Image your CISO comes into the SOC on a Saturday and asks a junior analyst for a full report of activity on a workstation in Singapore and he needs it in the next 20 minutes. They also suspect an account’s password has been compromised and they want to know everything that account has done to any system in the enterprise within the last 7 days. Building a system to answer requests like this is not as hard as you might think and it is much cheaper than most cybersecurity vendor solutions. In this talk I will discuss how to build this solution, focusing on Windows systems, as well as demonstrate these dashboards using the Hunting ELK (HELK) project.

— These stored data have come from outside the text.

DFT results

At the HSE06 level, a two-dimensional (2D) nanosheet of monoclinic titanium sulfide (TiS₃) [#11] (3-layer-thick film) (remark: doubtful: the run may have ended in a false, metastable or unconverged electronic or spin state) shows a valence band maximum below the vacuum level of 5.86 eV.

According to LDA, the (112̄0) surface plane of rhombohedral bismuth antimonide (BiSb) [#160] (film thickness 8.8 Å) has a valence band maximum below the vacuum level of 4.51 eV.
At the PET-OMAD-S (machine-learned potential) level, Al2Ti4CN in P-31m (under an applied pressure of 5 GPa) shows a volume per atom of 12.8 Å³ per atom.
According to r²SCAN, CoVGe in Pnma (-1.6% (001) biaxial strain) has a volume per atom of 12.4 Å³ per atom.
At the r²SCAN level, ScCa3NSb2 in Immm (uniaxial [010] strain of -0.5%) shows a volume per atom of 24.3 Å³ per atom.
According to GGA-PBEsol, Mg4Na2KCsP4 in I4mm has a volume per atom of 24.8 Å³ per atom.
At the r2SCAN+rVV10 level, SrCa3Ni4 in P3m1 shows a volume per atom of 25.2 Å³ per atom.
According to r²SCAN, HgTa8 in I4/mmm (uniaxial [110] strain of +2.4%) has a volume per atom of 18.5 Å³ per atom.
According to r2SCAN+D3(BJ)-ATM+SOC, C10H14O4Pt in P-1 (under an applied pressure of 4 GPa) has a volume per atom of 7.7 Å³ per atom. In the lab, C10H14O4Pt (P-1) at ambient pressure shows a volume of 9.54 Å³/atom (200 K, diffraction).
At the PET-OMAD-S (machine-learned potential) level, β-brass (ZnCu) (+0.75% (111) biaxial strain) shows a volume per atom of 12.5 Å³ per atom. In experiments on unstrained ZnCu (Pm-3m), the volume is 12.77 Å³/atom (diffraction).
At the HSE06 level, TaLaN2O in Fmmm (+1.5% (100) biaxial strain) shows a volume per atom of 13.3 Å³ per atom.
At the r²SCAN level, ZrTiZnGa in I-4m2 (-1.2% biaxial strain in the (001) plane) shows a volume per atom of 16.8 Å³ per atom.
According to r2SCAN+SOC, M-fergusonite NbLuO4 (uniaxial [010] strain of -1%) has a volume per atom of 11.8 Å³ per atom.
According to revTPSS, NbGe7C8 in P3m1 has a volume per atom of 12.5 Å³ per atom.
According to HISS, Cr3C2 in Cmcm has a volume per atom of 8.4 Å³ per atom. As measured, Cr3C2 (Pnma) has a volume of 9.02 Å³/atom (diffraction).
According to GGA-PBEsol, AlPb4Ca5 in P4/mmm has a volume per atom of 28.0 Å³ per atom.
According to GFN1-xTB (tight binding), GeSi4 in I4_1/amd has a volume per atom of 22.4 Å³ per atom.
At the r2SCAN+D3(BJ) level, C8H7ClO2Ru in P-1 (at 2 GPa) shows a volume per atom of 10.1 Å³ per atom.
According to r²SCAN, NbTaFeO6 in Cm (moments aligned in the same direction) has a volume per atom of 12.4 Å³ per atom.
At the GGA-PBEsol level, IrCoTa2Si2 in P-4m2 shows a volume per atom of 15.8 Å³ per atom.
According to r²SCAN, TlNO2 in P3_121 (+2.4% (0001) biaxial strain) has a volume per atom of 16.8 Å³ per atom.
According to r²SCAN, Zn4SeTe2S in Cm (uniaxial [001] strain of +0.8%) has a volume per atom of 24.8 Å³ per atom.
At the r2SCAN+rVV10 level, CS2 in P4_2/mnm (+0.75% (001) biaxial strain) shows a volume per atom of 26.3 Å³ per atom.
According to GGA-PBEsol, In2NiCo4Ru in R-3m has a volume per atom of 13.0 Å³ per atom.
According to r²SCAN, CuUKS3 in Cmcm has a volume per atom of 23.9 Å³ per atom. In experiments on it, the volume is 23.66 Å³/atom (293 K, diffraction).
At the PET-MAD-S 1.6 (machine-learned potential) level, InTlNa2I4 in Imma shows a volume per atom of 37.9 Å³ per atom.
At the EAM (force field) level, Pt7Fe2 in P-62m shows a volume per atom of 14.0 Å³ per atom.
According to r²SCAN, Mo3Ru in P2_1/m has a volume per atom of 15.4 Å³ per atom.
At the PET-OMat-S (machine-learned potential) level, PtPdSi2 in P4mm (uniaxial [100] strain of -0.5%) shows a volume per atom of 14.7 Å³ per atom.
At the HSE06 level, C3H9Br2IO in C2/c shows a volume per atom of 15.8 Å³ per atom.
At the PET-OMat-S (machine-learned potential) level, GaZnMg in P6_3/mmc shows a volume per atom of 18.1 Å³ per atom.
At the GGA-PBEsol level, Ta6CuC3S6 in C2/m shows a volume per atom of 14.9 Å³ per atom.
At the r²SCAN level, Nb3Cu4 in I4/mmm shows a volume per atom of 14.6 Å³ per atom.
At the r2SCAN+rVV10 level, LiRb2NF6 in Fm-3m shows a volume per atom of 12.7 Å³ per atom.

Through the deployment of Sysmon and the centralized collection of syslog and Windows Event Logs to an analytics engine such as Splunk or Elk it is possible to generate alerts using Sigma rules, you can prebuild dashboards that quickly create a forensic timeline for any system in your domain. Dashboards remove some of the challenges of working with ELK or Splunk and make the data more accessible so your forensic analysts can do forensics instead of learning how to be data scientists. Prebuilt dashboards with host event data are also great for admins, devops, help desk, compliance auditors, and more.

Outline

  • Min 1: whoami
  • Min 2-6: Centralized Windows Event Collection – what events should you collect?
  • Min 6-7: Sysmon – quick overview and recommendations for filtering the events
  • Min 8-11: Get it all into your ELK stack (Splunk if you have $$)
  • Min 12-19: Examples of Forensic Timeline Dashboards
  • Min 20: Conclusion + link to a github project with example dashboard code.

Aaron Jewitt

@acjewitt

After spending 10 years as a NSA ROC Operator I have moved from the Red side to the Blue side, I have gone from the hunted to being the hunter. I am now working for Booz Allen Hamilton in Wiesbaden as the team lead of the Threat Hunting team charged with actively seeking out attackers on all of the US Army systems in Europe. When I’m not hunting for hackers I love skiing and mountain biking and I’m always busy trying to keep up with my three boys.